In 1784, James Watt, the inventor of the steam machine, reached a practical solution to the problem. He used three connecting rods, of which two, AD and BC, are of equal length, with AB much shorter.
If C and D are points fixed at proper different heights, then moving the AB rod to its median point P appears to draw, for an appreciable length, a vertical rectilinear line.
"Appears" is the right word, because, by making a simple model of this mechanism with cardboard strips or any other material (ice cream sticks connected with pins are just fine), one realises immediately that it is an approximation. The complete movement of the articulated system causes the P point to draw a figure 8 (a "long inflection" curve). Notwithstanding these limitations, the Watt mechanism, thanks to its simplicity, has been widely used, and still is, to solve the problem of frictionless rectilinear motion.

To drive the piston rod in steam machines, rather than using the simple version described above, a variant of it was used, based on the same principle and known as "Watt's parallelogram".

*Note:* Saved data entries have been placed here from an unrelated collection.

# Neural-network predictions for materials that may not exist

Calculations on a neutral nitrogen vacancy in La6Ta3PtRh2N3 (P31m, #157) (N-rich chemical potentials) with ML-r²SCAN yield a formation energy of 4.03 eV.
Calculations on a P4_132 Ta3Al2C(100)/Pm-3m TbZn(110) stack with ML-r2SCAN+rVV10 (remark: this method failed a lab check) yield a separation work of 3.22 J/m².
With ML-r²SCAN, we obtain for Ca6Mg2TlPt3 (P2_1/m, #11) a formation energy per atom of -0.67 eV atom⁻¹.
With ML-r2SCAN+rVV10, we obtain for a (110)-oriented Tl2ZnTcS4 surface (I-42m, #121) an E_vac − E_VBM of 4.41 eV.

amorphous SiC3 (ρ = 2.896 g/cm³) | ML-r2SCAN+rVV10 (remark: a learned potential made the glass) | elastic modulus (E): 326 GPa
amorphous Al31.7Mg5.8La3.7O58.8 | ML-r2SCAN+rVV10 (remark: a learned potential made the glass) | elastic modulus (E): 133 GPa
amorphous tungsten-germanium-antimony (72 at.% W, 19 at.% Ge and 9 at.% Sb) | ML-r2SCAN+rVV10 (remark: a learned potential made the glass) | elastic modulus (E): 156 GPa
amorphous La34.4Zr4.7O60.9 | ML-r2SCAN+rVV10 (remark: a learned potential made the glass) | elastic modulus (E): 82 GPa
amorphous Te55Ti45 oxide | ML-r2SCAN+rVV10 (remark: a learned potential made the glass) | elastic modulus (E): 62 GPa
amorphous Si26.7Al6.3Sr2.1O64.9 | ML-r2SCAN+rVV10 (remark: a learned potential made the glass) | elastic modulus (E): 70 GPa
amorphous Ta51Mg33Hf16 oxide | ML-r2SCAN+rVV10 (remark: a learned potential made the glass) | elastic modulus (E): 112 GPa
a-GeO2–Ga2O3–ZnO (62.1 mol% GeO2, 24.2 mol% Ga2O3, 13.7 mol% ZnO) | ML-r2SCAN+rVV10 (remark: a learned potential made the glass) | elastic modulus (E): 79 GPa
amorphous Si24.2Al14.2O44.9N16.6 | ML-r2SCAN+rVV10 (remark: a learned potential made the glass) | elastic modulus (E): 135 GPa
amorphous Si26.1K7.7Ti6.9O37.9N21.3 | ML-r2SCAN+rVV10 (remark: a learned potential made the glass) | elastic modulus (E): 87 GPa
amorphous Sn25.4Al5.8Ge3.1O65.7 | ML-r2SCAN+rVV10 (remark: a learned potential made the glass) | elastic modulus (E): 131 GPa
amorphous Nb58Ti21W18Si3 oxide | ML-r2SCAN+rVV10 (remark: a learned potential made the glass) | elastic modulus (E): 60 GPa
amorphous Si24.3Ti9O66.7 | ML-r2SCAN+rVV10 (remark: a learned potential made the glass) | elastic modulus (E): 63 GPa
amorphous nickel-boron-nitrogen (53 at.% Ni, 31 at.% B and 16 at.% N, ρ = 2.652 g/cm³) | ML-r2SCAN+rVV10 (remark: a learned potential made the glass) | elastic modulus (E): 242 GPa
amorphous Zr90P10 oxide | ML-r2SCAN+rVV10 (remark: a learned potential made the glass) | elastic modulus (E): 127 GPa
amorphous germanium-tellurium (8 at.% Ge and 92 at.% Te) | ML-r2SCAN+rVV10 (remark: a learned potential made the glass) | elastic modulus (E): 19.0 GPa
amorphous Fe69Ca17Al14 oxide | ML-r2SCAN+rVV10 (remark: a learned potential made the glass) | elastic modulus (E): 97 GPa
amorphous Ta16.9Ti9.7Sc4.7O68.7 | ML-r2SCAN+rVV10 (remark: a learned potential made the glass) | elastic modulus (E): 104 GPa
amorphous La26.8Pb16.5O56.7 | ML-r2SCAN+rVV10 (remark: a learned potential made the glass) | elastic modulus (E): 49.8 GPa
amorphous P12.5Sn8.7Mg6.9Ga6.6O65.3 | ML-r2SCAN+rVV10 (remark: a learned potential made the glass) | elastic modulus (E): 86 GPa
amorphous Zn25.1Si11.9Sr7O55.9 | ML-r2SCAN+rVV10 (remark: a learned potential made the glass) | elastic modulus (E): 74 GPa
amorphous Co59Na26Si15 oxide | ML-r2SCAN+rVV10 (remark: a learned potential made the glass) | elastic modulus (E): 67 GPa
amorphous Ba34.2La12.6O53.2 | ML-r2SCAN+rVV10 (remark: a learned potential made the glass) | elastic modulus (E): 42.0 GPa
amorphous Si44Sn22Se34 | ML-r2SCAN+rVV10 (remark: a learned potential made the glass) | elastic modulus (E): 43.7 GPa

DA = AE = BQ = BC and AB = EQ, the C and D points are fixed and therefore the DABC system is identical to the one described above: the median point P of the AB rod draws an approximate vertical rectilinear motion. Since ABQE is a parallelogram, the motion of the Q point is a 2-factor enlargement of the motion of P, thus Q, which obtains its impetus from the piston rod, also moves with a "nearly" rectilinear vertical motion.
The invention of this mechanism was certainly a step forward in the development of mechanical technology at the beginning of the 19th century, linked to the improvement and to the study of the application possibilities of the steam machine. It is thought that Watt was much prouder of this discovery than of the actual invention of the steam engine!